By Alan Dymock
THE NEWS that George North is to leave his homeland to ply his trade in Northampton may cause some hand wringing in Wales, but there is scope to consider another viewpoint. Indeed, there may even be a case for jealousy with regards to Welsh rugby’s civil war.
In Scotland it is customary to meet the loss of any influential players with an expletive or two, with the assertion that solace can be found from the fact such Scots are desirable seen as scant consolation. But in Scotland this can also be seen as an opportunity; a seed from which fresh prospects can grow.
The system in the North is strobile, with any sapling players fighting for the chance to be swept up and whirled to the top, where there are fewer spots to take up. Players like Richie Gray, Duncan Weir and Stuart Hogg can grow, but that is with deliberate individual attention. Below those two lonely pro sides in Edinburgh and Glasgow there are few other places to go.
In Wales it could be argued that any squabble between partially autonomous clubs and their home union is the greatest shame of all. Away from the clear failings of parties to agree on a system to free up funding for the regions and agree centralised contracts, though, what sticks out to a northerner or two is that there is a mismanagement of four wonderful resources.
When a Scottish player leaves home, there is a hole that some starving, driven youngster could fill. He may have waited years. When this happens in Wales, suddenly there is a need to produce a great deal more players. They are forced to try to nurture promise gently but firmly very early on. In a perverse way this is a fantastic state to be in – the country just needs to ensure that the regions can do so with a well-backed position of power rather than from an assumed second tier.
However, is keeping players the greatest concern for Welsh rugby? As someone who has seen representation in Scotland culled to two teams and who has only ever seen a dogfight to secure funding for promise, I would suggest that ensuring the long-term future of four regions is the greatest mission for the establishment.
Of course, that comes with investment. A splash here, an injection there. Suddenly it all grows, pushing out to develop other aspects of an ailing domestic game.
Back to the arguments: Welsh fans are lucky and there is a discussion to be had.
Where there is a forum and well-broadcast grumblings, there is a platform on which to shake across and achieve compromise. In Scotland the two pro sides are held at gunpoint, metaphorically, of course, by their union, forced to relinquish internationals whenever shouted for and unable to dictate budgets or even truly decide the shape of management without some degree of meddling.
This is not to say there is a workhouse movement over Hadrian’s Wall, with players flogged as slop drips grotesquely from their grimacing maws.

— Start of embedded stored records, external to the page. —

Machine-learning estimates for materials that may not exist (not simulated directly):

At the ML-HSE06 level, amorphous Al36Y34Si20Ta10 oxide (remark: a learned potential made the glass) shows a predicted E_gap (incl. tail states) of 5.36 eV.

At the ML-HSE06 level, amorphous Al52La36Si6W6 oxide (remark: a learned potential made the glass) shows a predicted E_gap (incl. tail states) of 5.00 eV.

According to ML-HSE06, glassy Si0.78Y0.18Al0.04O1.37N0.34 (remark: a learned potential made the glass) has a predicted E_gap (incl. tail states) of 4.81 eV.

At the ML-r2SCAN+D3 level, amorphous Ge33Sb29Si15Se23 (remark: a learned potential made the glass) shows a predicted E_g (without band tails) of 1.16 eV.

At the ML-HSE06 level, amorphous Ge19Sb24Te32Se25 (remark: a learned potential made the glass) shows a predicted E_g (without band tails) of 1.48 eV.

At the ML-r2SCAN+D3 level, glassy Sb15Se70S15 (at.%) (remark: a learned potential made the glass) shows a predicted E_g (without band tails) of 1.28 eV.

At the ML-r²SCAN level, amorphous 91.9SiO$_{2}$–5.4Al$_{2}$O$_{3}$–2.7La$_{2}$O$_{3}$ (mol%) (remark: a learned potential made the glass) shows a predicted E_gap (incl. tail states) of 4.66 eV.

According to ML-r²SCAN, glassy Ta0.43Ge0.36Ti0.16Y0.05O1.41N0.52 (remark: a learned potential made the glass) has a predicted E_gap (incl. tail states) of 2.46 eV.

According to ML-r²SCAN, amorphous S58Mg42 oxynitride with 34% N (remark: a learned potential made the glass) has a predicted E_gap (incl. tail states) of 3.18 eV.

At the ML-r²SCAN level, amorphous S81Ti19 oxide (remark: a learned potential made the glass) shows a predicted E_gap (incl. tail states) of 2.70 eV.

At the ML-HSE06 level, glassy Si9As28Se63 (at.%) (remark: a learned potential made the glass) shows a predicted E_g (without band tails) of 2.41 eV.

According to ML-HSE06, glassy Si0.47Y0.46Ti0.07O1.4N0.25 (remark: a learned potential made the glass) has a predicted E_gap (incl. tail states) of 3.96 eV.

Approximate values from a learned model for possibly hypothetical materials.

Compound; Space group; Theory; Specific heat at constant volume at 298 K [J/(g K)]
Cu₄Ta₂O₉; P-3c1; ML-r²SCAN+U; 0.387
Y3ZrSn5Ir3; P-6m2; ML-DFT (r2SCAN); 0.189
YSb₃S₆; Pmn2₁; ML-DFT (r2SCAN); 0.360
Ra₂Pb(AsO₄)₂; C222₁; ML-r²SCAN+U; 0.277
MnGa2Te3O; P1; ML-r²SCAN+rVV10; 0.273
K₃LaBr₆; R-3; ML-r²SCAN+rVV10; 0.335
Ga₅CuSe₆O₂; C2; ML-r²SCAN+rVV10; 0.344
Gd₂Mn₂O₇; Fd-3m; ML-r²SCAN+U; 0.389
Na₃Tl₃SnO₈; R-3m; ML-DFT (r2SCAN); 0.345
Zn₃ZrO₅; Cmcm; ML-r²SCAN+U; 0.495
MgSiO₃; R-3; ML-r²SCAN+U; 0.783
CaZrV₂O₈; I-4m2; ML-DFT (r2SCAN); 0.603
KLa₂CuS₄; Cmcm; ML-r²SCAN+rVV10; 0.368
Mg₅Zn₄O₉; Cmc2₁; ML-DFT (r2SCAN); 0.652
Cu₂CdO₄; I4₁/a; ML-DFT (r2SCAN); 0.438
Sr2YGaS5; Cmc21; ML-DFT (r2SCAN); 0.417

Properties predicted by machine learning for known or invented materials (not simulated directly):

ML-r2SCAN with HSE06 band edges run on HfSi3S8 in P3_221, S self-interstitial (remark: further charges may be stable) finished: ε(+/0) − Ev = 0.67 eV
ML-HSE06 run on BaGe2As2 in P4_2mc, O incorporated on the As sublattice (remark: further charges may be stable) finished: ε(+/0) − Ev = 0.37 eV
ML-HSE06 run on silicon pyrophosphate in P6_3/m, Al incorporated on the Si sublattice (remark: further charges may be stable) finished: ε(+/0) − Ev = 0.21 eV
ML-r2SCAN with HSE06 band edges run on zinc metastannate in R-3, Al incorporated on the Zn sublattice (remark: further charges may be stable) finished: ε(+/0) − Ev = 3.35 eV
ML-HSE06 run on Cs3Ca2Si2O3F9 in I4/m, O vacancy (remark: further charges may be stable) finished: ε(+/0) − Ev = 3.66 eV
ML-r2SCAN with HSE06 band edges run on ZnSnP2 in I-42d, Sn on Zn's site (remark: further charges may be stable) finished: ε(+/0) − Ev = 1.47 eV
ML-r2SCAN with HSE06 band edges run on zinc thiogallate in I-4, Pd incorporated on the Zn sublattice (remark: further charges may be stable) finished: ε(+/0) − Ev = 0.66 eV
ML-r2SCAN with HSE06 band edges run on Cu2SiS3 in Cmc2_1, I incorporated on the Cu sublattice (remark: further charges may be stable) finished: ε(+/0) − Ev = 0.81 eV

Things are pretty rosy as is, with chirping, smiling players forgetting the tax demanded by their overlords because, well, the game is on an upward trajectory of sorts.
In Wales, the rude health of the national side masks nothing. And so the picketing begins.
Here’s hoping that compromise can be reached. The regions have been characterised as underdogs and us spectators are baying for their regeneration. We all covet success stories and a Welsh region is due one. However, sympathy can only stretch so far before a hand meets a head with a slap and some outsider has to point out that it is well within the means of the nation to sort all of this out.
As for George North, despite a flurry of activity behind closed doors, he is off for a new challenge in the Shires and only he can say how compliant he has been to that change. If there’s to be any silver lining, it may be that such an episode may force change in the Principality.
Mind you, Scotland do not boast the same embarrassment of riches. The great disaster would be if, in a few years’ time, neither did Wales.